A SaaS company runs a supplier-compromise scenario. The team quickly contains API access but discovers that no one owns the decision to notify customers when evidence is incomplete. Support drafts a message, legal asks for affected-region data, and engineering cannot produce a reliable tenant list within the exercise window.

The after-action plan assigns ownership for notification decisions, adds a query to produce affected tenants, updates the vendor escalation path, and sets a 60-day retest. The useful result is not that participants found the fictional attacker.
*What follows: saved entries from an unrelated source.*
* MoPd12 (space group Im-3), (001) surface, 11.0 Å film: r2SCAN+SOC workfunction 4.9 eV
* InAl2NP2 (space group Imm2, orthorhombic): SevenNet-0 (machine-learned potential) θD from the mean sound velocity 373.7 K
* AuCoS2 (space group P2/c), (010) surface, 16.6 Å film: DFT-PBEsol γ_surf 0.7 J/m^2
* HfTa3Sb4 (space group R3, rhombohedral): HISS atomic volume 20 A^3/atom
* CdS (cadmium monosulfide) (space group R3m, rhombohedral), v(S)× (site 3 of 3), supercell size: 24 atoms: r2SCAN+D3(BJ) calculated largest gap near EF 1.903 eV, calculated energy separation between the highest filled and lowest empty states 1.903 eV; vs experiment: undoped CdS (wurtzite, P63mc): band gap = 2.45 eV (direct)
* HfCuAl5 (space group P4/mmm), neutral B interstitial, 28-atom cell, from the pure elements: rev-vdW-DF2 (remark: doubtful: it includes the strain energy of another functional's geometry) defect formation enthalpy ΔHf 1.1 eV
* Sc4RhPd2Au (space group R-3m, rhombohedral), (10-10)-oriented surface, 6.7 Å thick film: BEEF-vdW (remark: doubtful: it includes the strain energy of another functional's geometry) γ_surf 1.4 J/m^2
* V8Ga2PbSi (space group I4/mmm, tetragonal): DFT-r2SCAN enthalpy of formation -0.1 eV atom⁻¹
* MgHgO2 (space group C2/c, monoclinic), (001)-oriented surface, 5.3 Å thick film: DFT-r2SCAN γ_surf 0.4 J/m^2
* SrZrPd2 (space group P4/mmm, tetragonal), (110)-oriented surface, 7.2 Å thick film: mBEEF (remark: doubtful) mean density of states in a window of roughly ±0.2 eV centred on EF 0.673 states/eV per atom
* ilmenite-type CuVO3 (space group R-3, rhombohedral): TASK electron effective mass m* 1.64 m0
* CoCu8 (space group I4/mmm), (101) surface, 9.7 Å film: DFT-HSE06 magnetization M 0.2 Bohr magnetons per atom
* Cu3TaNbO8 (space group P1): DFT-PBEsol (remark: not the ground state) vL (polycrystal) 5.216 km s⁻¹, aggregate shear-wave velocity VS 2.733 km s⁻¹, θD from the mean sound velocity 403.7 K
* Sn4Ge3Si5 (space group Pm, monoclinic), v(Ge)× (site 2 of 3), 24-atom simulation cell, with respect to the elemental phases: DFT-r2SCAN (remark: doubtful) defect formation enthalpy ΔHf 2.0 eV
* SrCa2Pt9 (space group R-3m, rhombohedral), Zr(Sr), 1/4 substitution: DFT-PBEsol mean density of states in a window of roughly ±0.4 eV centred on EF 0.609 states/eV per atom
* Mg4Sn3 (space group Immm, orthorhombic), (110)-oriented surface, 7.9 Å thick film: DFT-r2SCAN γ_surf 0.5 J/m^2
* AgBO2 (silver metaborate) (space group I-42d, tetragonal), (110)-oriented surface, 11.5 Å thick film: revTPSS calculated electronic band gap 1.4 eV
* La2AuGa7 (space group P-4m2, tetragonal), Ag(Au), 1/4 substitution: DFT-PBEsol substitutional energy 0.6 eV
* stannite Ag2CdGeSe4 (space group I-42m, tetragonal), Ni(Ag), 1/10 substitution: DFT-r2SCAN a 5.884 Å, c 12.03 Å, average distance from the dopant site to its 4 nearest neighbors 2.376 Å, atomic volume change ΔΩ/Ω0 -1.562 %
* ZrIrNi (space group P2_1/m, monoclinic): DFT-HSE06 atomic volume 16 A^3/atom
* SrRu2BGe2 (space group P4/mmm, tetragonal), v(Sr)×, supercell size: 24 atoms: DFT-PBEsol mean density of states in a window of roughly ±0.4 eV centred on EF 0.239 states/eV per atom
* AlPt13Pd2 (space group P4/mmm), far pair: DFT-HSE06 mean density of states in a window of roughly ±0.4 eV centred on EF 0.943 states/eV per atom
* Ba4Ag2N (space group P2_1/m, monoclinic): DFT-PBEsol (remark: without LO-TO splitting) highest phonon wavenumber at q = 0 (without LO–TO splitting) 356 1/cm
* Pd (palladium), Cu(Pd), 1/27 substitution: DFT-r2SCAN substitutional energy -0.3 eV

It is that the company can now make a real decision faster with better evidence.

Quality checklist

  • Objectives are specific and observable.
  • The scenario matches real services, roles, and business priorities.
  • No exploit activity, production changes, or misleading external messages occur.
  • Injects test decisions instead of obscure technical knowledge.
  • Participants act with their real authority and dependencies.
  • Observers capture time, evidence, decisions, and rationale.
  • Legal conclusions remain with qualified reviewers.
  • Findings become owned actions with measurable retest conditions.

Common mistakes

  • Creating an exciting attack story with no learning objective
  • Inviting only technical staff
  • Using stale plans or contact lists
  • Giving participants authority they do not have in real life
  • Turning the session into a quiz with hidden answers
  • Letting AI invent architecture, controls, or legal duties
  • Measuring success by whether the scenario was solved
  • Publishing an after-action report without tracking fixes

FAQ

**How long should a tabletop exercise take?** A focused exercise often fits into 90 minutes to three hours. Complex cross-border or recovery scenarios may need separate sessions rather than one exhausting event.
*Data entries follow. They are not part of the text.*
First-principles data

AlYSc₃N₅ in #160 by PBE → ΔE_f -1.62 eV per atom
Mg₅S₃SeTe in #44 by r2SCAN → ΔE_f -1.47 eV per atom
SnCu₂Ni in #59 by PBE → ΔE_f -0.02 eV per atom [experimental value: SnCu2Ni (alloy, Fm-3m): formation enthalpy -56.39 kJ/mol (298 K, tin solution drop calorimetry)]
AlSc₂YN₄ in #119 by PET-OMAD-S (machine-learned potential) → ΔE_f -1.66 eV per atom
CuYK₂I₆ in #225 by PBE → ΔE_f -1.23 eV per atom
Bi₂La in #64 by optB88-vdW (remark: doubtful: it includes the strain energy of another functional's geometry) → ΔE_f -0.69 eV per atom
Ni₃Pt₂Fe₂ in #139 by PBE → ΔE_f -0.06 eV per atom
jacutingaite (HgPt₂Se₃) by LAK (remark: doubtful: it includes the strain energy of another functional's geometry) → ΔE_f -0.36 eV per atom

Crystal, Case, Theory, Remark, "Zn 2p3/2 core ionization energy (relative to the vacuum level of the surface with no adsorbate, calibrated using one experimental peak) [eV]"
clean amorphous InGaZnO₄ surface, "surface Zn atom (bonded to 4 O; 1.6 Å below the adsorbate-free surface's top heavy atom) beside intact adsorbed SiH(NMe2)3, coverage 0.86 per nm²", r²SCAN ΔSCF on r²SCAN+rVV10 geometries, "its lab check passed, but had no case like this; one small patch, and a learned potential made the glass; its calibration, in a metal, may not carry over; at best metastable, as a reacted form is lower; a bond of the surface opens", 1027.30
hydroxyl-covered wurtzite-type ZnO(0001) bearing 5.6 bridge-bonded OH groups per square nanometer, "surface Zn atom (bonded to 3 O, and to O of the adsorbate; 1.2 Å below the adsorbate-free surface's top heavy atom) beside the adsorbed product of the step O-ZnEt* + H2O → O-Zn(OH)* + C2H6 (earlier: ZnEt2 binds at O-H and loses Et as C2H6), coverage 0.92 per nm²", r²SCAN ΔSCF on r²SCAN+rVV10 geometries, "its lab check passed, but had no case like this; the slab has an unscreened polarization field; the slab's own field lowers the top's lines by roughly 0.2 eV against the substrate's; its calibration, in a metal, may not carry over; the product may have lower forms", 1024.22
Computed values

* MoWNb [P3m1], (11-20) surface, 6.7 Å thin film: PBEsol average nearest-neighbor distance 2.681 Å, geometric slab thickness excluding atomic radii 4.544 Å, shortest interatomic distance d_min 2.651 Å
* ThRu2B2 [Fddd], (001) surface, 7.5 Å film: PET-MAD-S 1.6 (machine-learned potential) E_surf 2.3 J/m²
* Co2ThAs2 [P4/nmm], (1 0 0) surface, 6.2 Å thin film: MACE-MPA-0 (machine-learned potential) E_surf 1.2 J/m²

**Should participants see the scenario in advance?** Share objectives, scope, and preparation material. Keep specific injects private when surprise is necessary to test decisions, but do not use surprise to embarrass participants.

**Can AI facilitate the live session?** It can help retrieve approved injects and organize notes, but a human facilitator should control timing, safety, ambiguity, and group dynamics.

**How often should we run exercises?** Base frequency on risk, regulatory needs, major system changes, leadership turnover, and previous findings. Retest high-risk gaps sooner than the next annual exercise.